After I submitted supporting documentation for my application to join the General Society of Mayflower Descendants, they wasted no time reviewing everything and responding.

The good news was that they accepted all my birth, marriage, and death records—seven generations’ worth, extending back to my gateway ancestors, Thomas Snow and Hannah Lincoln.

The bad news is that all these papers are not enough to establish the chain between generations. Out of seven needed connections, only three were obvious from the vital records and other proofs that I sent in.

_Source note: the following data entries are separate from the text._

{"compound": "Mo_Ru defect 4.6 Å below the Ru(10-10) surface", "method": "rev-vdW-DF2", "height of Mo relative to the top atomic plane of the clean surface [Å]": -4.58, "deviation of the molybdenum atom from the regular lattice position [Å]": 0.01, "closest molybdenum–ruthenium contact distance [Å]": 2.66, "Bader charge on Mo [e]": 0.75, "maximum host-atom displacement [Å]": 0.03}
At the DFT-PBEsol level, Hf2WTiO8 [C2/m, No. 12] ((010) biaxial strain, ε = +1.6%) shows a calculated band gap of 0.00 eV.
At the PBE0 level, gallium selenide [I4/mcm, No. 140] (+2.4% [110] uniaxial strain) (remark: doubtful) shows a calculated band gap of 1.28 eV. In the lab, unstrained GaSe (phase not stated) shows a band gap of 2.02 eV.
According to DFT-PBE, Cd3SSeTe [P3m1, No. 156] has a calculated band gap of 0.00 eV.
At the DFT-HSE06 level, AuGaTe2 [P-3m1, No. 164] shows a calculated band gap of 0.00 eV.
According to PBE0@PBE, WMoS2Se2 [Cm, No. 8] ((100) biaxial strain, ε = -0.5%) has a calculated band gap of 1.92 eV. In the lab, WMoS2Se2 (alloy, P63/mmc) shows an optical gap of 1.74 eV (nanostructure, UV-Vis absorbance).
According to MS2, ordered Mg0.5Zn0.5O [P-4m2, No. 115] ((001) biaxial strain, ε = +0.5%) has a calculated band gap of 1.94 eV. Experimentally, Mg0.5Zn0.5O (alloy, P63mc) has a band gap of 4.5 eV (film).
According to DFT-HSE06, Ge2Sc2Te5 [P-3m1, No. 164] has a calculated band gap of 1.04 eV.
According to DFT-HSE06, Ti2SiGeO8 [Immm] (+1.5% biaxial strain in the (001) plane) has a calculated band gap of 2.75 eV.
At the DFT (LDA) level, Ti3W3Al2C4 [P-3m1, No. 164] shows a calculated band gap of 0.00 eV.
At the DFT-PBEsol level, PtReSe4 [P2/m] shows a calculated band gap of 0.00 eV.
At the DFT-PBEsol level, Pt2NiGe2 [Amm2, No. 38] shows a calculated band gap of 0.00 eV.
According to GW (G0W0@PBE), matlockite-type SrFCl [P4/nmm] has a calculated band gap of 8.60 eV.
According to HSE06@PBE, corundum-type gallium oxide has a calculated band gap of 3.98 eV. As measured, it has a band gap of 5.1 eV (α, corundum).
At the GW (G0W0@PBE) level, ordered Sc0.5Ga0.5N [P3m1, No. 156] (with the lattice vectors of AlGaN2) shows a calculated band gap of 3.98 eV.
At the B3LYP level, Li2VBiO6 [R3, No. 146] (with the lattice vectors of Li2NbBiO6) shows a calculated band gap of 2.75 eV.
At the DFT-HSE06 level, Pb2ZrGeO6 [Amm2, No. 38] (-3.6% biaxial strain in (100), no Poisson relaxation) shows a calculated band gap of 3.62 eV.
According to DFT-PBEsol, SnGe2Te3 [P3m1, No. 156] has a calculated band gap of 0.36 eV.
According to DFT (LDA), RhNiCu [I4mm, No. 107] (+2% biaxial strain in (001), no Poisson relaxation) has a calculated band gap of 0.00 eV.
According to SCAN, TlYGe2N4 [I-4, No. 82] (with the lattice vectors of TlBiGe2N4) has a calculated band gap of 1.22 eV.
According to AM05, Ga3AlPSb3 [Cm, No. 8] has a calculated band gap of 0.00 eV.
At the DFT-PBEsol level, Zr2NSe [P4/mmm, No. 123] shows a calculated band gap of 0.00 eV.
At the DFT-HSE06 level, Cs2PbCdBr6 [P4/mmm] shows a calculated band gap of 1.51 eV.
At the DFT-HSE06 level, CsCdI2Br [C2, No. 5] shows a calculated band gap of 2.43 eV.
According to DFT (LDA), In2CS [P3m1, No. 156] ((0001) biaxial strain, ε = +1%) has a calculated band gap of 0.00 eV.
Calculated properties

YNi4GaAl2 in R-3m, (10-10) surface, 5.8 Å film by HSE06 → calculated E_gap 0.0 eV
Sr3Sb2S4Te2 in R-3m, Vac_S⁰ (next to 3 Sb and 3 Sr), 33-atom supercell, elemental reference states by rev-vdW-DF2 (remark: doubtful: it relaxed to a cell whose proportions differ from the given one's by over 8%) → ΔEf 2.8 eV
Pt4La2GeSi3 in P-4m2, N_i⁰, 30-atom simulation cell by HSE06 → density of states N(E) averaged over approximately EF ± 0.4 eV 0.320 states/eV per atom
HfZrO4 in P-4m2, Ta substituting for Hf, under +1.2% of biaxial strain in the (001) plane, 25% Ta by LDA (remark: doubtful: the moment doesn't fit the electron count, so bands are partly filled on this k-mesh) → total spin magnetic moment of the cell 0.508 Bohr magnetons, highest spin magnetic moment among all atomic sites 0.383 Bohr magnetons
SnTl2HgI4 in C2/m, (010) face, 7.0 Å thick layer by HSE06 → CBM depth below vacuum 3.5 eV
CrHf2N3 in Immm by MACE-MPA-0 (machine-learned potential) → V/N 11 Å³/atom
CuNi2Co in R-3m, (11-20) face, 6.2 Å thick layer by PET-OMat-S (machine-learned potential) → E_surf 2.3 J m⁻²
ZnNiBa2 in R3m, (11-20) face, 4.3 Å thick layer by HSE06 → calculated E_gap 0.0 eV
SrGe2I6, Vac_I⁰ (next to 1 Ge and 2 Sr) in a sheet, 27-atom supercell, elemental reference states by HSE06 (remark: doubtful: it includes the strain energy of another functional's geometry) → ΔEf 2.7 eV
CrHfS2Te2 in P2/m, ultrathin sheet, 1-layer-thick film by r²SCAN+rVV10 → work function 5.6 eV
LaCuO3 in Pbcm, (010) surface, 19.0 Å film by GGA-PBEsol → CBM depth below vacuum 4.2 eV
MgCs4As2 in R-3m by r²SCANh → V/N 49 Å³/atom
SnPbK2As2 in P3m1, (11-20) face, 6.3 Å thick layer by GGA-PBEsol → E_surf 0.4 J m⁻²
Pb4Th5 in P6_3/mcm, Bi_Pb (8-fold site), site fraction 1/16 by SevenNet-l3i5 (machine-learned potential) → substitution energy E_sub -0.5 eV
PbBaCl4 in P4/mmm by GGA-PBEsol → bulk modulus B0 38 GPa
Al2In3PN3As in Pm by PET-OMAD-S (machine-learned potential) → bulk modulus B0 88 GPa
Pt5Rh5Nb2 in C2/m, (100) face, 10.4 Å thick layer by r²SCAN → density of states N(E) averaged over approximately EF ± 0.2 eV 1.046 states/eV per atom
CrAg2O2 in P-3m1, (10-10) face, 10.1 Å thick layer by MS-B86bl → density of states N(E) averaged over approximately EF ± 0.2 eV 0.267 states/eV per atom, spin polarization near the Fermi level 66.43 %, highest spin magnetic moment among all atomic sites 2.807 Bohr magnetons
Al6CuTi in Cmmm, C_i⁰, 32-atom supercell, elemental reference states by GGA-PBEsol → ΔEf 1.8 eV
Pd5ScTe in P4/mmm by optB88-vdW → density of states N(E) averaged over approximately EF ± 0.4 eV 0.385 states/eV per atom
PbTe3 in P4/nmm, (100) face, 6.7 Å thick layer by PET-OMAD-S (machine-learned potential) → E_surf 0.3 J m⁻²
ZnCdSe2 in R3m, (11-20) face, 10.3 Å thick layer by r²SCAN → ionization potential (IP) 5.9 eV
Pt3TaSe8 in P-3m1, P_Se (site 2 of 4), site fraction 1/24 by rVV10 → substitution energy E_sub 0.4 eV
SnAlPt5 in P4/mmm, Sn_Pt⁰ (11-fold site), 28-atom supercell, elemental reference states by TM (remark: doubtful: it includes the strain energy of another functional's geometry) → ΔEf -0.3 eV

I do not need to gather any more evidence for these generations:

  1. My link to my father. I was the informant for his death certificate. That record included my married name and described me as his daughter. This is enough to show that my dad’s daughter Teri is the same Teri who married into my husband’s family and is now applying for Mayflower membership.
  2. My grandmother Grace Riddle Reed’s link to her mother, Laura Riddle. The wills of Laura and her sister Theodocia both provided my grandmother’s married name. Their daughter/niece Grace Riddle is the same woman who married Owen Herbert Reed.
  3. My great-grandmother Laura Riddle’s link to her mother Olive (Dunbar) Riddle. The Administrator of Olive’s estate named her adult daughter Laura as an heir.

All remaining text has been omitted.